- The Washington Times - Friday, September 6, 2019

The U.S. Justice Department has launched an antitrust probe into four automakers that agreed with each other to follow stricter emissions standards than those proposed by the Trump administration, according to a report Friday.

Honda, BMW, Volkswagen and Ford are the targets of that probe, The Wall Street Journal reported.

Investigators are probing whether the four companies violated the law by agreeing to follow the tighter emissions standards set by California.

Still in its early stages, the investigation centers around whether the automakers’ pact with California unfairly stifles auto sale competition in the state, according to the Journal.

The Journal also said the probe was initiated by the Justice Department’s Antitrust Division without direction from the White House.



Honda, Ford and BMW confirmed they had been contacted by the Justice Department.
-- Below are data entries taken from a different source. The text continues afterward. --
* TaIrZn2 (space group I-4m2, #119): HSE06 calculated direct band gap 1.239 eV
* Cd6S4SeTe (space group R3, #146), Hg_{Cd} center (next to 3 S and 1 Se), substitution level 1/12: HSE06 substitution energy 1.0 eV
* VNiGa(11-20) surface (space group P-6m2, #187), film 8.1 angstroms in thickness: HSE06 calculated band gap 0.0 eV
* ZrSnO4(001) surface (space group C2/c, #15), film 7.6 angstroms in thickness: LDA (remark: doubtful: it includes the strain energy of another functional's geometry) surface formation energy 1.5 J m-2
* eta-Fe5Si3: r²SCAN+rVV10 DOS within ~0.4 eV of EF 0.699 states/eV per atom, spin polarization near EF -61.33 %, largest local spin magnetic moment μ_spin 2.319 μ_B; vs experiment: ordered moment = 1.55 μB (Mn5Si3 type, for Fe, other of two inequivalent Fe sites)
* ScAlO3 perovskite (space group Pnma): TASK calculated largest spacing between adjacent energy levels near the Fermi level 5.822 eV, calculated energy gap between occupied and unoccupied states 5.822 eV
* CsHSe(010) surface (space group P21/m, #11), film 11.1 angstroms in thickness: PBEsol calculated direct band gap 2.841 eV
* V2Pd2C (space group R-3m, #166), B_{i} (q = 0) center, 35-atom supercell, elemental reference states: PBEsol defect formation enthalpy ΔHf -0.2 eV
* Ti2Rh5Si (space group Pbam, #55), V_{Ti} (q = 0) center, supercell of 32 atoms: OFR2 DOS within ~0.4 eV of EF 0.556 states/eV per atom
* 3C-SiC (space group F-43m), Au substituting for Si, 1 in 27: LDA (remark: doubtful: it includes the strain energy of another functional's geometry) substitution energy 5.9 eV
* Y2PdGe2 (space group P4/mbm), (100) surface, 13.5 Å film: HSE06 (remark: doubtful: it includes the strain energy of another functional's geometry) surface formation energy 1.3 J m-2
* Y2TiPd9 (space group P4/mmm, #123), V_{Y} (q = 0) center, 24-atom supercell, elemental reference states: r²SCAN+D3(BJ)-ATM defect formation enthalpy ΔHf 5.5 eV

In public statements, Honda and BMW both said they will cooperate with the department.

“We look forward to responding to the Department of Justice to explain the planned CARB framework agreement and its benefits to consumers and the environment,” BMW said in a statement.
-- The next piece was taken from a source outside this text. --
{"formula": "lone indium adatom on suspended monolayer 1H-MoSe2 with one oxygen dopant replacing an Se atom of the upper face", "xc": "rev-vdW-DF2 on r2SCAN+rVV10 geometries", "remark": "the same calculation in r2SCAN+rVV10 missed its lab check", "binding energy at the most stable site, relative to the free atom (positive = bound) [eV]": 1.58, "transition-state energy for penetration relative to the free atom [eV]": 3.75, "energy at the most stable site relative to an adatom on the pristine sheet [eV]": -0.52, "saddle-point energy for permeation through the sheet, relative to an adatom on the pristine sheet [eV]": 4.82}
{"formula": "one Pb atom on free-standing graphene with a single C vacancy", "xc": "r2SCAN+rVV10", "remark": "this method missed its lab check", "binding energy at the most stable site, relative to the free atom (positive = bound) [eV]": 3.48, "transition-state energy for penetration relative to the free atom [eV]": 2.42, "formation energy at the most stable site, referenced to bulk Pb [eV]": -0.38, "transition-state energy for passing through the sheet, relative to bulk Pb [eV]": 5.52, "energy at the most stable site relative to an adatom on the pristine sheet [eV]": -3.01, "saddle-point energy for permeation through the sheet, relative to an adatom on the pristine sheet [eV]": 2.89}
{"formula": "V adatom on free-standing N-doped monovacancy graphene, with the 3 atoms around the C vacancy replaced by N", "xc": "r2SCAN+rVV10", "remark": "this method missed its lab check", "binding energy at the most stable site, relative to the free atom (positive = bound) [eV]": 6.05, "transition-state energy for penetration relative to the free atom [eV]": -3.35, "formation energy at the most stable site, referenced to bulk V [eV]": -1.14, "transition-state energy for passing through the sheet, relative to bulk V [eV]": 1.56, "energy at the most stable site relative to an adatom on the pristine sheet [eV]": -4.97, "saddle-point energy for permeation through the sheet, relative to an adatom on the pristine sheet [eV]": -2.27}
{"formula": "copper", "sg": "Fm-3m", "case": "Mo-S complex formed by replacing two Cu atoms with one Mo and one S, supercell of 108 sites, pair distance 4.53 Å, ideal sites 4.37 Å apart, 2 shared host neighbours", "xc": "PBEsol on rescaled r2SCAN geometries", "remark": "the same calculation in r2SCAN missed its lab check on indium's pairs in Cu and Ag; the interaction reaches far, so further shells and periodic images may matter", "Eb (positive if bound) [eV]": 0.094}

The Trump administration and California have bitterly feuded over several environmental actions.

California Attorney General Xavier Becerra slammed the antitrust probe, making reference to this week’s controversy over Mr. Trump or someone else in the White House apparently marking up a weather map with a Sharpie pen to add a portion of Alabama into an area NOAA had predicted could be impacted by Hurricane Dorian.

“Looks like President Trump is reaching for his Sharpie again, this time against automakers willing to combat auto pollution,” he said in a statement. “Wish he and his administration took antitrust violations seriously and focused on real anti-competitive antitrust behavior.”
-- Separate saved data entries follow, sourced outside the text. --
TaZr3C4 in Pm-3m, #221, with the lattice vectors of TaTi3C4
functional: DFT (r2SCAN)
mean distance to the nearest neighbour: 2.183 Å
mean distance from the Zr site to its 6 nearest neighbours: 2.183 Å

Ba2Nb2O7 in C2/m, #12
functional: DFT-PBEsol
calculated smallest direct gap: 4.376 eV

Zr3Ru3Ir3AlIn2 in Imm2, #44
functional: optB86b-vdW
density of states within about 0.4 eV of the Fermi level: 0.215 states/eV per atom

Ta2W2Mo in I4mm, #107, +1% axial strain in the [100] direction
functional: DFT-PBEsol
lowest optical phonon at the zone centre (negative if imaginary): 95.59 cm⁻¹

Na3VS3Se in R3m, #160, with the lattice vectors of Ag3VS3Se
functional: DFT-PBEsol
calculated band gap: 1.58 eV

Li4CuNBrCl in Imm2, #44
functional: hybrid DFT (HSE06)
lattice constant a: 3.678 Å
lattice constant b: 6.096 Å
lattice constant c: 11.74 Å
density: 2.786 g/cm³
mean distance to the nearest neighbour: 2.095 Å

Ag2ZnSiSe2S2 in C2, #5
functional: DFT (LDA)
volume: 21.1 Å³/atom

ZrMo2Se8 in C2/m, #12
functional: rVV10
density of states within about 0.4 eV of the Fermi level: 0.615 states/eV per atom

TiNH in F-43m, #216, +4.5% [001]/[110] shear strain
functional: PET-OMat-S (machine-learned potential)
remark: without LO-TO splitting
top optical phonon: 1172 cm-1

MnFe2Co3 in P4/mmm, #123, ε_biax = -2.4% in the (110) plane
functional: DFT (LDA)
density of states within about 0.2 eV of the Fermi level: 0.383 states/eV per atom
spin polarisation near the Fermi level: 16.95 %
largest spin moment on one atom: 3.242 μB

SrZnP in C2/m, #12, with the lattice vectors of CaZnP
functional: DFT (r2SCAN)
lowest optical phonon at the zone centre (negative if imaginary): 116.3 cm⁻¹

YHfSbO6 in P312, #149
functional: DFT (r2SCAN)
remark: doubtful
hole mass (harmonic mean over directions): 2.906 m_e

K2YBiSe3S in Pm, #6
functional: DFT (r2SCAN)
mean electron mass: 0.36 m_e

β-ZrMo2O8, -2% axial strain in the [100] direction
functional: HISS
calculated band gap: 5.06 eV

Ta2TiVN4 in P4mm, #99
functional: MACE-MPA-0 (machine-learned potential)
elastic constant C44: 81.55 GPa
Poisson's ratio (Hill average): 0.341
longitudinal speed of sound in a polycrystal: 6.408 km/s
transverse speed of sound in a polycrystal: 3.148 km/s
elastic Debye temperature: 487.6 K

B2AsSb in P-4m2, +1.5% shear strain between [100] and [001]
functional: TM
energy relative to the unstrained cell: 1.307 meV/atom
shear stress: 1.795 GPa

House Speaker Nancy Pelosi, California Democrat, called the investigation “frivolous” saying the Trump administration was using the Justice Department for its own political purposes.

“Far from hindering healthy competition, California’s agreement promotes a race-to-the-top among automakers to meet the new emission standards, benefiting consumers, strengthening our economy and protecting our environment,” she said in a statement. “The Department of Justice must end this sham investigation and return to policing actual anticompetitive conduct.”